The previous example demonstrates one of the great advantages of UVM. It’s very easy to replace components without having to modify the entire testbench, but it’s also due to the concept of classes and objects from SystemVerilog.

In UVM, all the mentioned blocks are represented as objects that are derived from the already existent classes.

A class tree of the most important UVM classes can be seen in Figure 2.2.

Figure 2.2: Partial UVM class tree

The data that travels to and from our DUT will stored in a class derived either from uvm_sequence_item or uvm_sequence. The sequencer will be derived from uvm_sequencer, the driver from uvm_driver, and so on.

Every each of these classes already have some useful methods implemented, so that the designer can only focus on the important part, which is the functional part of the class that will verify the design. These methods are going to addressed further ahead.

For more information about UVM classes, you can consult the document Accellera’s UVM 1.1 Class Reference.

UVM Phases

All these classes have simulation phases. Phases are ordered steps of execution implemented as methods. When we derive a new class, the simulation of our testbench will go through these different steps in order to construct, configure and connect the testbench component hierarchy.

The most important phases are represented in Figure 2.3.

Figure 2.3: Partial list of UVM phases

A brief explanation of each phase will follow:

• The build phase is used to construct components of the hierarchy. For example, the build phase of the agent class will construct the classes for the monitor, for the sequencer and for the driver.

• The connect is used to connect the different sub components of a class. Using the same example, the connect phase of the agent would connect the driver to the sequencer and it would connect the monitor to an external port.

• The run phase is the main phase of the execution, this is where the actual code of a simulation will execute.

• And at last, the report phase is the phase used to display the results of the simulation.

There are many more phases but none of them are mandatory. If we don’t need to have one in a particular class, we can just omit it and UVM will ignore it.

More information about UVM phasing can be consulted in Verification Academy’s UVM Cookbook, page 48.

UVM Macros

Another important aspect of UVM are the macros. These macros implement some useful methods in classes and in variables. they are optional, but recommended.

The most common ones are:

• `uvm_component_utils – This macro registers the new class type. It’s usually used when deriving new classes like a new agent, driver, monitor and so on.

• `uvm_field_int – This macro registers a variable in the UVM factory and implements some functions like copy(), compare() and print().

• `uvm_info – This a very useful macro to print messages from the UVM environment during simulation time.

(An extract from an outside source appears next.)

{"compound": "ZnP4", "space_group": "P21/c", "system": "on the lattice of CdP4", "method": "HSE06", "theoretical minimum vertical band gap [eV]": 1.502}
{"compound": "BaSrTiSnO6", "space_group": "I-4", "method": "GGA-PBEsol", "theoretical minimum vertical band gap [eV]": 3.089}
{"compound": "ZrTiS3Se", "space_group": "P3m1", "system": "+1.8% shear strain between [1-100] and [0001]", "method": "HSE06", "theoretical minimum vertical band gap [eV]": 0.947}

This guide will not go into much detail about macros, their usage is always the same for every class, so it’s not worth to put much thought into it for now.

More information can be found in Accellera’s UVM 1.1 Class Reference, page 405.

 

SimpleAdder UVM Testbench

After a brief overview of a UVM testbench, it’s time to start developing one. By the end of this guide, we will have the verification environment from the Figure 2.4.

Figure 2.4: SimpleAdder Final Testbench

This guide will begin to approach the top block and the interface (chapter 3), then it will explain what data will be generated with the sequences and sequencers on chapter 4.

Following the sequencers, it will explain how to drive the signals into the DUT and how to observe the response in chapters 5 and 6 respectively.

Subsequently, it will explain how to connect the sequencer to the driver and the monitor to the scoreboard in chapter 7. Then it will show to build a simple scoreboard in chapter 8.

And finally, the test will be executed and analyzed.

The testbench can be run with the execution of a Makefile provided in the repository. As I mentioned previously, this Makefile uses Synopsys VCS but it should be easily modifiable to be executed with any HDL simulator.